Feature

The hard work of holiness: Protestants and purgatory

Among the doctrines that have divided Protestants from Catholics since the Reformation has been the doctrine of purgatory. But recently, fresh overtures from the Catholic side—such as the book by University of Toronto doctoral student Brett Salkeld, Can Catholics and Evangelicals Agree about Purgatory and the Last Judgment?—have suggested that purgatory might be less divisive than previously thought. On the Protestant side, a number of key thinkers from P. T. Forsyth to Jürgen Moltmann to Clark Pinnock to John Polkinghorne have engaged the topic. More surprisingly, Jerry Walls, an evangelical philosopher at Houston Baptist University, has offered a full-length defense of purgatory in his 2011 book Purgatory: The Logic of Total Transformation (Oxford University Press).

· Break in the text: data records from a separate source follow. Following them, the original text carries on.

With r2SCAN meta-GGA, we obtain for monoclinic BAl3N2As2 (Cm) an average B-site bond length (first coordination sphere) of 1.586 Å.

DFT results

Q: What does PBE+D3(BJ) give for a neutral Va_Al center (site 3 of 4) in ordered AlSe₀.₇₅S₀.₂₅ [P3m1, trigonal] (32-site supercell, all Δμ = 0 relative to the elemental phases)?
A: The formation energy E_f is 2.5 eV.

Q: What does DFT (PBE) give for a neutral Ru_Ni center in RuPd₂NiGe₂ [P4̄m2, tetragonal] (24-site supercell, all Δμ = 0 relative to the elemental phases) (remark: doubtful: it includes the strain energy of another functional's geometry)?
A: The formation energy E_f is 1.5 eV.

Q: What does PBE+D4 give for a neutral Al_Cd center in Al₂Cd [I4/mmm, tetragonal] (Cd-rich limit, 27-atom supercell) (remark: doubtful: it includes the strain energy of another functional's geometry)?
A: The formation energy E_f is -0.2 eV.

Q: What does DFT (LDA) give for a neutral Ti interstitial in Ti5Te4 [I4/m] (27-atom cell, Te-rich) (remark: doubtful: it includes the strain energy of another functional's geometry)?
A: The formation energy E_f is 2.5 eV.

Q: What does PET-MAD-S 1.6 (machine-learned potential) give for a neutral Nb vacancy in Ti2NbN3 [Immm] (30-atom cell, from the pure elements)?
A: The formation energy E_f is 1.1 eV.

Q: What does PET-OMat-S (machine-learned potential) give for a neutral Ge_Al center in LaAl₂Ge₂ [P3̄m1, trigonal] (referenced to the elemental phases, 45 atoms per supercell, biaxial ε∥ = -1.5% in (0001))?
A: The formation energy E_f is 0.7 eV.

Task: estimate the DFT (LDA) result for a neutral Va_Mo center (next to 6 S) in ordered MoS₁.₅Se₀.₅ [P3m1, trigonal] (24-site supercell, all Δμ = 0 relative to the elemental phases) (remark: doubtful: it includes the strain energy of another functional's geometry).
Answer: formation energy E_f 7.1 eV

Q: What does DFT (PBE) give for a neutral Va_O center (site 6 of 6) in MgZn₂O₃ [P3m1, trigonal] (48-site supercell, all Δμ = 0 relative to the elemental phases) (remark: doubtful)?
A: The formation energy E_f is 4.3 eV.

Q: What does r2SCAN+D4 give for a neutral Ca vacancy in CaSb2 [Cmcm] (30-atom cell, Ca-rich) (remark: doubtful: it includes the strain energy of another functional's geometry)?
A: The formation energy E_f is 2.8 eV.

Q: What does PET-OMat-S (machine-learned potential) give for a neutral Va_P center (site 3 of 3) in Zn₃PbSn₂P₆ [P4̄m2, tetragonal] (24-site supercell, all Δμ = 0 relative to the elemental phases)?
A: The formation energy E_f is 0.6 eV.

Task: estimate the DFT (PBEsol) result for a neutral Va_Nb center (next to 1 C and 5 N) in Nb₅CN₄ [I4/m, tetragonal] (30-site supercell, all Δμ = 0 relative to the elemental phases).
Answer: formation energy E_f 1.3 eV

Q: What does SevenNet-0 (machine-learned potential) give for a neutral Va_Zn center (next to 3 Se and 1 Te) in ordered ZnSe₀.₅Te₀.₅ [P3m1, trigonal] (36-site supercell, all Δμ = 0 relative to the elemental phases)?
A: The formation energy E_f is 1.6 eV.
DFT results

| Crystal | Symmetry | Functional | Remark | Formation energy [eV per atom] | measured |
|---|---|---|---|---|---|
| tetragonal YSn₂ | #141 | GGA-PBEsol | - | -0.43 | YSn2 (Cmcm): formation enthalpy = -194.5 kJ/mol, or -0.6721 eV/atom (direct isoperibol calorimetry) |
| rhombohedral SrNiPdSi | #160 | SCAN | doubtful: it includes the strain energy of another functional's geometry | -0.61 | - |
| Mg4Pd3Au | R-3m | LAK | doubtful: it includes the strain energy of another functional's geometry | -0.61 | - |
| tetragonal Cd₄AgAl₃ | #123 | r2SCAN+SOC | - | 0.13 | - |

According to r2SCAN meta-GGA, C₁₂Lu₂Zr₁₁ (R-3m) has a V/N of 13.9 Å3/atom. According to r2SCAN meta-GGA, CuKSe₂TeZr (P2₁/m) has a V/N of 26.7 Å3/atom. According to r2SCAN meta-GGA, B₂Ir₅Mg₂Zn (P4/mbm) has a V/N of 12.9 Å3/atom. According to r2SCAN meta-GGA, Li₇O₂₄Ta₇W (R3) has a V/N of 10.8 Å3/atom. According to r2SCAN+rVV10, Al₃As₆In₄LiTe₂ (P-4m2) has a V/N of 26.9 Å3/atom. In experiments on KNiP3O9 (R3), the volume is 14.58 Å³/atom (diffraction). According to r2SCAN+U+rVV10, KNiP3O9 (R3) has a V/N of 14.4 Å3/atom. According to r2SCAN+rVV10, Bi16CrMoSb14Te48 (Cm) has a V/N of 33.6 Å3/atom. At the HSE06 hybrid DFT level, orthorhombic perovskite O₃ScY shows a V/N of 12.2 Å3/atom. At the r2SCAN+U+rVV10 level, AlNaNi₂O₆ (C2/m) shows a V/N of 11.1 Å3/atom. At the r2SCAN meta-GGA level, AlLaO₄Sr (I4mm) shows a V/N of 12.7 Å3/atom. According to r2SCAN+rVV10, ClGaHgS₂ (I-4) has a V/N of 24.6 Å3/atom. At the r2SCAN+rVV10 level, Ag₄AsCd₂In₇Li₆S₂₀ (I-4) shows a V/N of 22.9 Å3/atom.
DFT results

rhombohedral diantimony triselenide [R-3m, No. 166] by r²SCAN+D4 (remark: without LO-TO splitting) -> highest phonon wavenumber at q = 0 (without LO–TO splitting) 211 cm-1; vs lab value: Sb2Se3 (orthorhombic Pbnm, Pnma): highest zone-centre phonon = 213.3 cm⁻¹ (single crystal, Raman spectroscopy)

Q: What does transition-state theory on ωB97M-V//r²SCAN+rVV10 give for the etch step (*O)3SiF + HF(g) + H2O(g) → (*O)2SiF2 + *OH + H2O(g) (HF breaking the Si-O back bond, with H2O as the proton's relay) on α-cristobalite SiO₂(101) with a single-silanol density of 4.9 × 10^14 cm⁻² (A = 1.63 nm² per surface cell) (remark: r2SCAN+rVV10 missed its lab check on barriers; a lower path may exist; the products lie above the transition state)?
A: The lg(k/s⁻¹) at 25 °C, reactant already adsorbed is -10.8, the lg(k/s⁻¹) at 250 °C, reactant already adsorbed is -1.4 and the lg(k/s⁻¹) at 600 °C, reactant already adsorbed is 3.6.

Task: estimate the transition-state theory on r²SCAN+rVV10 result for the reaction SiH2Cl* → SiHCl* + H* (decomposition of an adsorbed fragment; the group's H moves to a surface Si atom that is three or more bonds from its site, and its Si atom bonds to a surface Si atom that is two bonds from its site) at the two atoms of one dimer (Si-SiH2Cl and Si-Cl) on otherwise adsorbate-free Si(001) 2×1 surface with one Ge atom in the subsurface directly under the adsorption site (lateral cell area of 2.36 nm²) (remark: this method missed its lab check on barriers; a bare dimer is flat rather than buckled in some state; a lower path may exist; a spin crossing wasn't calculated; its electronic state is in doubt).
Answer: log10(k/s⁻¹) at 400 °C 6.4, log10(k/s⁻¹) at 600 °C 7.9, log10(k/s⁻¹) at 800 °C 8.8 and log10(k/s⁻¹) at 1000 °C 9.5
First-principles data

DFT (r2SCAN) predicts that NaUO₄ [R3̄m] (+1.2% biaxial strain in the (0001) plane) has a lattice constant a of 4.026 Å, a lattice constant c of 17.29 Å, a density of 6.670 g/cm³, a mean distance to the nearest neighbour of 2.123 Å, a shortest distance from O to its first shell of neighbours of 1.847 Å and a longest distance from O to its first shell of neighbours of 2.330 Å. Experimentally, unstrained NaUO4 (R-3m) has a = 3.954, c = 17.66 Å (diffraction).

r2SCAN predicts that RbBa2TlI6 in R3, rhombohedral has a calculated E_g^dir of 4.394 eV.
HISS+SOC gives In2Al2AsP3 in R3m, rhombohedral a calculated E_g^dir of 2.034 eV.
LAK gives ordered In0.5Al0.5Sb in P-4m2, tetragonal (-1.6% biaxial strain in the (001) plane) a calculated E_g^dir of 0.803 eV.
AM05 predicts that scheelite zirconium orthogermanate has a calculated E_g^dir of 4.041 eV.
DD-r2SCANH predicts that ordered Sc0.5Al0.5N in P4/mmm, tetragonal (-2.4% biaxial strain in the (001) plane) has a calculated E_g^dir of 1.548 eV.
r2SCAN gives NaAlS2 in C2, monoclinic (on the lattice of NaAlSe2) a calculated E_g^dir of 3.740 eV.
r2SCAN predicts that cubic perovskite CsHgF3 has a calculated E_g^dir of 3.334 eV.
LDA gives Ba2ZnO3 in Pnma, orthorhombic a calculated E_g^dir of 2.485 eV.
r2SCAN predicts that ordered CdSe0.6Te0.4 in Imm2, orthorhombic has a calculated E_g^dir of 0.763 eV. Experimentally, CdSe0.6Te0.4 (hexagonal, P63mc) has a band gap of 1.55 eV (film, optical absorption).
HSE12 predicts that LiCu3O2 in P2 has a calculated E_g^dir of 3.019 eV.
HISS predicts that SiO2 in I-42d has a calculated E_g^dir of 8.551 eV. In the lab, SiO2 (P42/mnm) shows an optical gap of 8.75 eV (single crystal, 290 K, optical absorption threshold).
GW (G0W0@r2SCAN) gives TiS2 in C2/m (on the lattice of ZrS2) a calculated E_g^dir of 1.211 eV.
optB86b-vdW gives Cd4HgS4Se in R3m, rhombohedral (remark: doubtful: the gap is so narrow that the bands may be crossed or inverted) a calculated E_g^dir of 0.076 eV.
r2SCANh predicts that CsZnBiF6 in P312, trigonal (-1% biaxial strain in the (10-10) plane) has a calculated E_g^dir of 6.030 eV.
HSE06 gives Hg4Cd3Se2Te5 in R3m, rhombohedral (on the lattice of Hg4Zn3Se2Te5) a calculated E_g^dir of 0.211 eV.
HSE06 gives Bi2Te5 in Fdd2, orthorhombic a calculated E_g^dir of 0.979 eV.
We ran optB86b-vdW on Y2O2Se (yttrium oxyselenide) [P-3m1] and found that its volume is 17.2 Å³/atom.

When In8BiAs7 [F-43m] is calculated with PBEsol, the net moment is 0.00 μB/atom.

When Y6WO12 [R-3] is calculated with an optimally tuned hybrid (PBE-based), the tuned share of exact exchange at short range is 22.7 % and the spread of the Wannier function that it's tuned on is 2.96 Å².

When GaNb(PO4)2(SO4) [Cc] is calculated with an optimally tuned hybrid with spin-orbit coupling, the calculated band gap is 5.97 eV.

When GeSi7 [P-43m] is calculated with r2SCAN, the volume is 20.4 Å³/atom.

When RbAuSn3(112) surface [I4mm] is calculated with r2SCAN, the surface energy is 0.41 J/m2.

We ran DD-r²SCANH with spin-orbit coupling on Ag2TiO3 [C2/c] and found that its calculated band gap is 2.89 eV.

We ran r2SCAN on monoclinic copper germanium sulfide [Cc] and found that its shear modulus is 37 GPa and its Young's modulus is 96 GPa.

We ran r²SCAN+rVV10 on ScTaC [P3m1] and found that its energy of formation is -0.55 eV/atom.

When Rb3K(TeO3)2 [P-3m1] is calculated with HSE06, the calculated least direct gap is 4.89 eV and the calculated band gap with spin-orbit coupling is 4.72 eV.

When the (1-10) surface of Ca16TiGe15O48 [P-1] is calculated with r2SCAN, the surface energy is 1.35 J/m2.

When Na3SbSe3 [P213] is calculated with DD-r²SCANH with spin-orbit coupling, the calculated band gap is 3.12 eV.

When the (121) surface of orthorhombic LaTiO3 [Pnma] is calculated with r²SCAN+rVV10, the work function is 2.92 eV.

As measured, LuSi2 (phase not stated) has a density of 7.81 g/cm³ (X-ray density). We ran r2SCAN on LuSi2 [I4/mmm] and found that its density is 7.13 g/cm³, its energy above competing phases is 346 meV/atom, its cohesive energy is 4.78 eV/atom and its states at Fermi level is 0.58 per eV per atom.

We ran HSE06 on Na2HoMoO4(PO4) [Ibca] (remark: 4f levels left out) and found that its calculated band gap is 5.75 eV.

When KPbIO6 [P312] is calculated with r2SCAN, the net moment is 0.00 μB/atom.

When LaRh3Pb2 [P6/mmm] is calculated with r2SCAN, the bulk modulus is 124 GPa.

When AgZnF3 [Pm-3m] is calculated with r²SCAN+rVV10, the density is 6.14 g/cm³ and the cohesive energy is 3.52 eV/atom.

When HfMoN2 [P63/mmc] is calculated with r2SCAN, the energy of formation is -0.96 eV/atom.

We ran r2SCAN on the (311) surface of Ti2CuSi2 [C2/m] and found that its work function is 4.19 eV.

We ran r2SCAN on Mn3Ga2Al2(112) surface [C2/m] and found that its surface energy is 1.14 J/m2.

When Lu2O2(O2) [C2/m] (start: r²SCAN) is calculated with G0W0 from r²SCAN, the least direct gap by G0W0 from r2SCAN is 6.53 eV and the excess of the least direct gap over the band gap by G0W0 from r2SCAN is 0.10 eV.

We ran r2SCAN on Hf6Ni7Ga16 [Fm-3m] and found that its bulk modulus is 144 GPa.

When the (010) surface of Tb2Te3 (terbium(III) telluride) [Fddd] is calculated with HSE06, as a correction to r²SCAN+rVV10 (remark: 4f levels left out), the ionisation energy by HSE06 is 5.29 eV and the electron affinity by HSE06 is 4.23 eV.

| Formula | Case | Method | Remark | Result |
|---|---|---|---|---|
| isolated Mg⁰–Mo⁰ atom pair | lowest electronic state found, head-on collision, by centre-of-mass energy | scalar-relativistic LDA | not checked against measurements | distance of closest approach (at 1 eV) 2.111 Å; distance of closest approach (at 3 eV) 1.889 Å; distance of closest approach (at 10 eV) 1.567 Å; distance of closest approach (at 30 eV) 1.276 Å; distance of closest approach (at 100 eV) 0.985 Å; distance of closest approach (at 300 eV) 0.721 Å |
| isolated Nb⁰–Bi⁰ atom pair | lowest electronic state found, head-on collision, by centre-of-mass energy | scalar-relativistic LDA | not checked against measurements | distance of closest approach (at 300 eV) 0.996 Å; distance of closest approach (at 1000 eV) 0.745 Å; distance of closest approach (at 3000 eV) 0.543 Å |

First-principles data

We ran PET-MAD corrected by r2SCAN+U, by classical dynamics on BaMgO2 (space group P3_121, #152) (element: O, temperature: 1200, vacancies: 2) and found that its activation energy of O's diffusion with 2% of its sites empty, in dynamics under a potential corrected by DFT is 1.26 eV.
We ran PET-OMat corrected by r2SCAN, by classical dynamics on Ba2BiO6Ru (space group P6_3/mmc, #194) and found that its activation energy of O's diffusion with 2% of its sites empty, in dynamics under a potential corrected by DFT is 0.56 eV, its log10 of O's tracer diffusion coefficient (or its upper limit) at 1200 K with 2% of its sites empty, in dynamics under a potential corrected by DFT is -6.67 cm²/s and its log ionic conductivity of O (or its upper limit) at 1200 K with 2% of its sites empty is -1.37 log₁₀ of S/cm.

Computed values

1. chalcopyrite copper thiogallate(110) slab, slab thickness = 7.6 Å: HSEsol electron affinity χ 3.73 eV
2. Y4Ti3NiO12 [P-1]: PBE (remark: not the ground state) computed band-gap energy 0.00 eV
3. Cs3Y3N2 [P-62m], carbon-on-nitrogen substitution, substitution level 1/6: PBE cell parameter a 7.061 Å, cell length c 7.429 Å, ⟨d⟩ from the doped site to its 3 NNs 2.316 Å, per-atom volume change ΔV/V0 0.806 %
4. B2 PdAl(110) slab [Pm-3m], slab thickness = 8.7 Å: PBEsol work function 4.87 eV
5. HfZrSe4 [C2/m], 2D sheet, layer number N = 1: HSE06@PBE computed lowest direct bandgap 1.248 eV
6. cubic double perovskite Ba2AgO6I, bromine-on-iodine substitution, substitution level 1/4: PBEsol (remark: doubtful) computed largest spacing between adjacent energy levels near the Fermi level 0.588 eV
7. ZrTiSi2(010) slab [P2_1/m], slab thickness = 3.7 Å: revPBE (remark: doubtful: it includes the strain energy of another functional's geometry) surface energy σ 1.68 J m-2
8. In2GaAlAsN3 [Pm]: MACE-MPA-0 (machine-learned potential) volume per atom 15.9 Å³ per atom
9. LiAg2Cd(110) slab [Fm-3m], slab thickness = 4.7 Å: PBE average nearest-neighbour interatomic distance 2.863 Å, slab thickness d between the centres of the outermost atoms 2.944 Å, shortest nearest-neighbor distance 2.860 Å
10. Sr2TiFeO6 [P4/mmm]: PBEsol DOS within ~0.4 eV of EF 0.171 states/eV per atom, spin polarization ratio near the Fermi energy -51.53 %, largest atomic spin magnetic moment 2.523 μB
11. Ti3F6Br5Cl [C2]: r²SCAN+D3(BJ)-ATM volume per atom 24.1 Å³ per atom
12. CoNiAl2(001) slab [P2_1], slab thickness = 13.7 Å: r2SCAN work function 4.52 eV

Task: estimate the r²SCAN result for Ti6CoSe2 [P-62m].
Answer: density of electronic states g(E) within roughly 0.2 eV on either side of the Fermi level 0.642 states/eV per atom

DFT results

Compound; Space group; Functional; Energy of formation [eV per atom]
As1 Ba1 H1 Zn1; P4/nmm; PET-MAD-S 1.6 (machine-learned potential); -0.80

Calculated properties

According to vdW-DF-cx, Ti3ZrCd8O16 (P2, No. 3) (remark: doubtful: it includes the strain energy of another functional's geometry) has an energy of mixing from Cd2TiO4 and Cd2ZrO4 in the P4322 structure of 3.439 meV/atom.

First-principles data

[r2SCAN] O vacancy near the SiO2/GaN interface, polar faces of GaN, 4.8 Å deep in a-SiO2 on N-face GaN (000-1), interface 2, 2 Si neighbours (remark: one site in one model; a metastable level in HSE06; the same calculation in HSE06 missed its lab check): E(+1/0) − E_V, with E_V of GaN = 0.43 eV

Simulation summary

| formula | symmetry | case | method | remark | result |
|---|---|---|---|---|---|
| HgZn$_2$S$_2$Se | R3m | neutral $\mathrm{Zn_{Hg}}$, 24-atom cell, chemical potentials of the pure elements | DFT (PBEsol) | - | defect formation energy -1.24 eV |
| SrHBr2 | Pm | - | PET-OMAD-S+D3(BJ) (machine-learned potential) | - | atomic volume 24.0 Å³/atom |
| Ga$_3$Al$_2$P$_2$As$_3$ | Cm | neutral $\mathrm{V_{As}}$ (next to 3 Al and 1 Ga), simulation box of 30 atoms | DFT (PBEsol) | doubtful | net spin magnetization integrated over the cell 0.087 μB; maximum spin magnetic moment on a single atom 0.009 μB |
| Rb$_2$CaSn$_2$Se$_4$ | C2/m | (100) surface, 7.7 Å thick film | DFT (PBEsol) | - | ionization potential 4.53 eV |
| Sc$_5$Si$_3$ | P6$_3$/mcm | $\mathrm{Bi_{Sc}}$ (15-fold site), substitution level 1/20 | r2SCAN meta-GGA | - | length of lattice vector a 7.914 angstrom; length of lattice vector c 5.841 angstrom; average bond length at the dopant site (15 nearest neighbors) 3.338 angstrom; change in cell volume per atom 0.836 % |
| NbPd6Cu | P4/mmm | neutral Pd vacancy (next to 4 Nb and 8 Pd), 32-atom cell | r2SCAN meta-GGA | - | average nearest-neighbor outward relaxation at the defect site -0.057 angstrom; maximum change in position of a host atom 0.072 angstrom |
| BaMoFeP$_2$ | I$\bar{4}$m2 | (100) surface, 7.7 Å thick film | mTASK | doubtful | WF 2.88 eV |
| MoSn$_2$ | I4/mcm | - | DFT (PBEsol) | - | DOS within ~0.4 eV of E$_F$ 0.494 states/eV per atom |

Why would a Protestant, and an evangelical Protestant at that, consider adopting the doctrine of purgatory? He or she wouldn’t if by purgatory one means anything like the classic Roman Catholic understanding of it: a state of postmortem suffering required in order to make satisfaction for sins one has committed. Even granting that Catholic teaching, like orthodox Christian teaching everywhere, rests our salvation on the work of Christ whose atoning death made satisfaction for the eternal consequences of our sin, the proposal that there is any further satisfaction of any sort to be made for sin—the temporal consequences—is repellent to the classical Protestant understanding of justification.

But what about what happens in the Christian life after justification? For both Protestants and Catholics, the next stage is one of sanctification, the process by which we shed our remaining inclinations to sin and acquire a Christlike goodness that hungers and thirsts after righteousness. Clearly we must “be holy, for I am holy” (1 Pet. 1:16, echoing numerous passages in Leviticus). No one can enter into the presence of God without “clean hands and a pure heart” (Ps. 24:4). So between the time of conversion and justification and the time of our final entrance into the life to come (glorification) is the process of sanctification.